Has Rishi Sunak seen off latest Tory wobbles?
- Published
No one likes that guy who is shouting "iceberg!"
Sir Simon Clarke is sitting opposite me in a studio in Westminster, his bags packed and ready for his trip back to Teesside after our interview.
"But I suspect people will be even less happy if we hit the iceberg," he tells me. "And we are on course to do that."
He worries for the Conservatives' future. He worries for his own future as an MP.
The big question when his public declaration dropped in the Telegraph, external late on Tuesday night, was would this be the start of a trickle or even an avalanche of other Conservatives saying the same thing?
The answer was that it was neither. He was on his own. Plenty went out of their way to do the opposite of backing him.
Instead they put the boot in - publicly, privately and on Conservative WhatsApp groups. Although, I notice, both Boris Johnson and Suella Braverman offered no public view.
Shedloads of Conservative MPs are furious with him.
It does seem to have bound some in the party together, including those who might not normally agree on stuff.
The Conservative Parliamentary Party got together on Wednesday night for a "family photo" as they're called.
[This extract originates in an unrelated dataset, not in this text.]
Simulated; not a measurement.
{"formula": "C17H14O5S", "space_group": "P-1", "property": "Bader charges", "method": {"name": "r²SCAN+rVV10, with Bader's analysis of the density", "program": "our DFT code", "known_error": "In our tests on over 100 crystals, our DFT code's and VASP's mean charges of an element differed by 0.01 e in the median, and by about 0.3 e at most, in perchlorates, where our DFT code's match a calculation with all the electrons."}, "notes": ["Sites are numbered by element in the order of the structure's list, and are given only where an element's atoms differ by 0.05 e or more.", "A Bader charge is not an oxidation state: in a salt it's usually smaller, and in an alloy it also counts how the atoms share the space.", "Our own script averages the atoms' charges, and gives any maximum of the density on a bond between two like atoms of a non-metal or metalloid to those atoms.", "The remaining notes are on the crystal's structure and ground state.", "In a crystal of molecules, the gap in r²SCAN+rVV10 was typically 35 to 45% narrower than by G₀W₀ in our tests."], "values": {"mean_charges_e": {"C": 0.12, "H": 0.08, "O": -1.27, "S": 3.19}, "charges_of_unlike_sites_e": {"C1": -0.02, "C2": 0.51, "C3": 0.0, "C4": 0.02, "C5": 0.03, "C6": -0.02, "C7": 0.0, "C8": -0.02, "C9": 1.49, "C10": -0.02, "C11": -0.01, "C12": 0.42, "C13": 0.01, "C14": -0.02, "C15": -0.03, "C16": -0.22, "C17": -0.02, "H1": 0.06, "H2": 0.05, "H3": 0.03, "H4": 0.09, "H5": 0.02, "H6": 0.06, "H7": 0.05, "H8": 0.05, "H9": 0.11, "H10": 0.1, "H11": 0.12, "H12": 0.08, "H13": 0.13, "H14": 0.12, "O1": -1.16, "O2": -1.37, "O3": -1.37, "O4": -1.23, "O5": -1.24}, "mean_basin_volumes_Å3": {"C": 10.1, "H": 6.6, "O": 16.8, "S": 5.8}}, "structure": {"cell": {"a": 7.301, "b": 8.019, "c": 13.102, "alpha": 88.87, "beta": 86.56, "gamma": 75.82}, "sites": [["C", "2i", 0.0183, 0.22, 0.3414], ["C", "2i", 0.0116, 0.2803, 0.6291], ["C", "2i", 0.0445, 0.7173, 0.5529], ["C", "2i", 0.0644, 0.2073, 0.5321], ["C", "2i", 0.1166, 0.2223, 0.7135], ["C", "2i", 0.1347, 0.7916, 0.9753], ["C", "2i", 0.1986, 0.5851, 0.5341], ["C", "2i", 0.2231, 0.0674, 0.5225], ["C", "2i", 0.2545, 0.5147, 0.434], ["C", "2i", 0.2521, 0.469, 0.9914], ["C", "2i", 0.2489, 0.6212, 0.9366], ["C", "2i", 0.2744, 0.0868, 0.6992], ["C", "2i", 0.328, 0.0056, 0.6055], ["C", "2i", 0.3513, 0.3107, 0.9529], ["C", "2i", 0.353, 0.6114, 0.8429], ["C", "2i", 0.4477, 0.3053, 0.8575], ["C", "2i", 0.4508, 0.4545, 0.8022], ["H", "2i", 0.0263, 0.0829, 0.3345], ["H", "2i", 0.0012, 0.8294, 0.937], ["H", "2i", 0.0771, 0.7088, 0.7139], ["H", "2i", 0.0762, 0.2829, 0.7873], ["H", "2i", 0.1006, 0.7886, 0.0574], ["H", "2i", 0.1609, 0.2363, 0.3222], ["H", "2i", 0.1766, 0.4746, 0.0656], ["H", "2i", 0.21, 0.892, 0.9597], ["H", "2i", 0.2638, 0.0065, 0.4488], ["H", "2i", 0.2869, 0.5246, 0.5946], ["H", "2i", 0.3542, 0.1938, 0.9963], ["H", "2i", 0.3583, 0.7284, 0.8011], ["H", "2i", 0.4482, 0.8953, 0.5989], ["H", "2i", 0.4709, 0.551, 0.2708], ["O", "2i", 0.1418, 0.5862, 0.355], ["O", "2i", 0.3416, 0.0095, 0.1231], ["O", "2i", 0.3502, 0.8662, 0.2935], ["O", "2i", 0.3886, 0.3959, 0.4111], ["O", "2i", 0.3811, 0.0243, 0.783], ["S", "2i", 0.4412, 0.8934, 0.1969]], "relaxed_in": "r²SCAN+rVV10", "starting_structure": "a measured one from the Crystallography Open Database"}, "ground_state": {"method": "r²SCAN+rVV10", "program": "our DFT code", "energy_above_hull_meV_per_atom": 222, "magnetic_order": "none"}, "notes_on_the_results": {"notes": ["The basins leave out 5% of the cell, where the density is under 0.001 electrons per bohr³."]}, "run_times": {"this_property": ["Our DFT code, r²SCAN+rVV10 single point with Bader charges (74 atoms, 60 k-points): 85 s on 16 vCPUs (Intel Xeon)."]}}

The widespread view was talk of changing leader was bonkers.
But, it is worth taking a step back to understand what is driving all of this: the prospect of defeat at the general election.
The vast majority of Conservative MPs I speak to, right now at least, however bleak their private assessment of the party's prospects at the election - and bleak it almost always is - think their best bet is to keep chugging on and keep their heads down.
Some are pretty candid privately in their assessment of Rishi Sunak as a leader, but think any attempt to replace him would look absurd or be unachievable.
And then there are those, like Sir Simon, who think they'd be better off without him, even though deposing him would provoke turbulence and ridicule.
Sir Simon's intervention doubles those publicly of that view. Doubles it from one to two. The number who share that assessment privately is greater, but they are a small minority.
As a sidebar to all of this, a former relatively junior special adviser in Downing Street has left and is now working for the collection of Conservatives trying to remove Rishi Sunak.
Will Dry worked in No10 until just before Christmas.
He now works for the Conservative Britain Alliance, the group behind the opinion poll also published by the Telegraph which suggested the Tories would go down to a catastrophic election defeat.
Quite who is funding the alliance, or indeed paid for the opinion poll remains unclear.
Even Sir Simon, who based his analysis of the party's near future upon it, told me he didn't know.
"The Conservatives are heading for the most almighty of defeats," Mr Dry himself believes.
All of this forms the political backdrop against which Rishi Sunak is attempting to govern and to campaign ahead of the election.
With two tricky by-elections coming next month and a tricky set of local, mayoral and police and crime commissioner elections to follow in May, the big question is how moments like these shape the mood, instincts and actions of Conservative MPs, if the party's prospects continue to look dire.